About 7,000 people who received a political email from a York County business leader might be getting a second letter retracting some of the content of the first.
Judge candidate and former U.S. Rep. Todd Platts is disputing information distributed by opponent Judge Michael Flannelly's biggest contributor, saying the campaign donor sent a mass email containing "blatant untruths and efforts to distort."
In an April 7 email and post on his website, Penn Waste president and owner Scott Wagner called Platts "York County's Pension Poster Person" and cited his government benefits as an example of "lifelong leeching by legislators."
Wagner listed several of Platts' benefits to bolster this position, writing that
Platts received a "lump sum payment" of more than $25,000 from the state House after his eight years as a state representative.
Disputes claims: But Platts said Wagner's "numerous inaccurate and misleading" statements included his failing to note that the money withdrawn from the State Employees' Retirement System was all money Platts paid into the system and the interest it generated over the years.
"I withdrew my own money," he said.
Platts provided a copy of the officially stamped "Application for Annuity" to The York Dispatch, reflecting his election to remove his own contributions.
Platts also sent the newspaper a copy of his May health insurance bill to dispute Wagner's written claims that taxpayers were paying for his "Cadillac" health insurance plan.
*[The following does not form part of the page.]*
Within ML-r²SCAN, LiCaFeCr2NbO8(1 0 0) (space group C2/m, #12) is found to have a DFT-r2SCAN adsorption energy of atomic hydrogen of -0.38 eV.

The bill directs Platts to pay the $1,381.45 for his Blue Cross and Blue Shield coverage, and Platts said he and his wife pay "100 percent" of the insurance costs.
"My intent here was to address this privately," Platts said, "I sent a letter to (Wagner) and cc'd it to (Flannelly)."
In Platts' April 11 letter to Wagner, which noted a copy to Flannelly, Platts wrote that he wanted Wagner to communicate the errors to the email recipients.
After not hearing from either party after more than a week, Platts decided during a prescheduled meeting with Flannelly on Friday to publicly address the inaccuracies, he said.
The money: Wagner, who said he has given about $35,000 to Flannelly's campaign "so far," admitted in the email and website post that he has "never been a fan" of Platts.
But Platts said even that isn't true. He said Wagner, a conservative Republican activist, was once "a fan" who previously contributed to at least one of Platts' campaigns but presumably stopped "when I wouldn't jump when he said 'Jump.'"
Though there is no state limit on how much money an individual can contribute to a campaign, Platts said he is self-imposing a $2,600-per-person limit for donors and doesn't plan to spend more than about $37,000 on his campaign.
Wagner said the Flannelly campaign is likely to cost $100,000, and he'll fund the entire thing if he needs to.
He said the $100,000 campaign is "a drop in the bucket" toward counteracting the 12 years of free mailers Platts got to promote his activities as an incumbent legislator.
While Platts has questioned the ethics behind accepting so much money from one donor, Wagner said his campaign contribution "says something for me."
"I could just go to Atlantic City and gamble," he said. "But I expect Mike Flannelly to win and to continue to be the judge he has been since last year. That's the only expectation I have."
Flannelly said that, because of the "substantial nature" of Wagner's campaign donations, he'll recuse himself from ever presiding over a case pertaining to Wagner or his business.
Correction 'if': Wagner said Monday that he removed the website posting and he'll send a correction email to the same 7,000 recipients of the original letter if Platts can prove the factual errors.
"I published the facts that I had available at the time," he said. "The only issue is the health insurance. Whether he put the money in (the state pension retirement system) or not, he did take a one-time payment."
Wagner said he believes the real problem is Platts' focus "on the fact that I've given Mike Flannelly money."
Platts said he has mailed copies of the "proof" to both Flannelly and Wagner.
Flannelly said Monday that he didn't recall having received the correspondence from Platts, but he did ask Wagner to correct or remove the material from the website.
"Quite frankly, I don't even know the website address and I'm not on (Wagner's) email list," he said. "I don't proofread or see Mr. Wagner's communications. He apparently regularly emails his thoughts on political matters, and he has been doing this for some time."
He said he hadn't had a chance to speak with Wagner about the email, but he does plan to discuss it with the donor.
"If Mr. Platts said it's not correct, I'm going to take him on his word that it's not correct," Flannelly said.